**Your instructions:** Wherever the string "other" shows up in the material below, copy that line.

**Task material:**
Computed values

- ordered Mo<sub>0.5</sub>W<sub>0.5</sub>N [P-3m1, #164], -3.6% uniaxial strain along [0001]: PET-OMAD-S (machine-learned potential) mean atomic volume 10 Å^3/atom
- Ag<sub>5</sub>CuGe<sub>2</sub> [Pm, #6]: GGA-PBEsol average nearest-neighbor distance at the 12-coordinate Ge site 2.833 Å
- ordered RbCuCl<sub>1.5</sub>Br<sub>1.5</sub> [Cm, #8], +2% uniaxial strain along [100]: CHGNet 0.3.0 (machine-learned potential) mean atomic volume 28 Å^3/atom
- PbCl<sub>2</sub> [Fm-3m, #225], +1.5% uniaxial strain along [110]: HSE calculated band gap 4.4 eV [measured: unstrained PbCl2 (orthorhombic, Pnma): band gap 4.88 eV (298 K)]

| formula | symmetry | method | theoretical band gap [eV] |
|---|---|---|---|
| Ca1 O5 Ti2 | Pmmn | hybrid DFT (HSE06) | 4.83 |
| Formula | System | Method | Remark | Closest-contact distance between adsorbate Co and surface Cl atoms not bonded to each other [Å] |
|---|---|---|---|---|
| CoCp(CO)2 adsorbed on Si0.5Ge0.5(100)-(2×1), with one Cl on each dimer atom | adsorbed without dissociation, 0.82/nm² | r2SCAN+rVV10 | one random arrangement of the alloy | 3.53 |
Simulation summary

B-doped wurtzite AlN with B on 8.33% of cation sites, confined to alternate (0001) planes, stress-free, Al44B4N48 cell, uniform polarization reversal through the layered hexagonal structure | HSE06 on r²SCAN+rVV10 geometries | calculated electronic band gap (at the transition state) 4.78 eV
CH3OH(ads) → CH2OH(ads) + H(ads) on Si-terminated tetragonal WSi2(112) | rev-vdW-DF2 (remark: this method missed its lab check) | barrier height from the adsorbed reactant to the transition state 1.58 eV | transition-state level on the energy profile, with the gas-phase reactant as zero 0.87 eV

DFT results

compound	case	theory	remark	core-level S 2p3/2 binding energy (from the Fermi level, calibrated to one measured line) [eV]
(111) surface of TiN with a full oxygen overlayer where the next nitrogen layer would lie and hydrogen on every third oxygen atom	S atom (in CH3O3S, which has no bond to the surface; bonded to 3 O and C; accepting an H bond from O) of reacted MeSO3H (split into CH3O3S (with no bond to the surface) and H (on O)), surface coverage 1.08 nm⁻²	r²SCAN ΔSCF on r²SCAN+rVV10 geometries	its lab check passed, but had no case like this; an idealized termination; other products may be lower; the hole is probably overscreened in this small cell	168.54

Calculated properties

monoclinic Mg2Cd3HgS6 [Cm, #8], bismuth substitutional on sulfur (Bi_S) (next to 3 Cd and 1 Mg), sublattice concentration 1/18 / HSE (remark: doubtful) / calculated widest band gap in the vicinity of the Fermi level: 0.438 eV / calculated ε(lowest unoccupied) − ε(highest occupied): 0.438 eV
orthorhombic Mg4SSe3 [Pmn21, #31], chlorine substitutional on sulfur (Cl_S), sublattice concentration 1/4 / HSE / calculated widest band gap in the vicinity of the Fermi level: 3.556 eV / calculated ε(lowest unoccupied) − ε(highest occupied): 0.000 eV
scheelite LaNbO4, germanium substitutional on niobium (Ge_Nb), sublattice concentration 1/8 / GGA-PBEsol / calculated widest band gap in the vicinity of the Fermi level: 4.025 eV / calculated ε(lowest unoccupied) − ε(highest occupied): 0.000 eV [lab value: undoped LaNbO4 (monoclinic fergusonite, C2/c): band gap = 4.35 eV (powder, UV-vis diffuse reflectance)]
tetragonal SiGe [P-4m2, #115] / HISS / calculated widest band gap in the vicinity of the Fermi level: 1.194 eV / calculated ε(lowest unoccupied) − ε(highest occupied): 1.194 eV [lab value: Si0.5Ge0.5 (alloy, amorphous): optical gap = 1.45 eV (film, hydrogenated a-Si,Ge:H, about 50 at.% Ge, glow discharge, Tauc plot)]
trigonal CsTiO6I [P312, #149], neutral cesium interstitial (Cs_i), supercell size: 27 atoms / GGA-PBEsol / calculated widest band gap in the vicinity of the Fermi level: 1.639 eV / calculated ε(lowest unoccupied) − ε(highest occupied): 0.000 eV
rhombohedral MgSnC2O6 [R-3, #148], neutral tin vacancy (V_Sn), supercell size: 40 atoms / TM / calculated widest band gap in the vicinity of the Fermi level: 2.397 eV / calculated ε(lowest unoccupied) − ε(highest occupied): 2.397 eV
orthorhombic Ga7AlSb8 [Amm2, #38], zinc substitutional on gallium (Zn_Ga) (site 3 of 4), sublattice concentration 1/14 / r²SCAN / calculated widest band gap in the vicinity of the Fermi level: 0.427 eV / calculated ε(lowest unoccupied) − ε(highest occupied): 0.000 eV
CsKZnSn [P21/m] / HISS (remark: doubtful) / calculated widest band gap in the vicinity of the Fermi level: 0.496 eV / calculated ε(lowest unoccupied) − ε(highest occupied): 0.496 eV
Computed values

According to ωB97M-V//r²SCAN+rVV10, the reaction Al* + 3 F* + 3 SiCl4(g) → Al vacancy + AlCl3(g) + 3 SiFCl3(g) at a top Al atom (originally bonded to 5 F) on five-coordinate site of α-AlF$_{3}$(01$\bar{1}$2) (cell area 1.92 nm²) (remark: r2SCAN+rVV10 missed its lab check on which materials etch) has an overall reaction energy per atom removed of 4.55 eV.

**Solution for this task:**
| Formula | System | Method | Remark | Closest-contact distance between adsorbate Co and surface Cl atoms not bonded to each other [Å] |
(111) surface of TiN with a full oxygen overlayer where the next nitrogen layer would lie and hydrogen on every third oxygen atom	S atom (in CH3O3S, which has no bond to the surface; bonded to 3 O and C; accepting an H bond from O) of reacted MeSO3H (split into CH3O3S (with no bond to the surface) and H (on O)), surface coverage 1.08 nm⁻²	r²SCAN ΔSCF on r²SCAN+rVV10 geometries	its lab check passed, but had no case like this; an idealized termination; other products may be lower; the hole is probably overscreened in this small cell	168.54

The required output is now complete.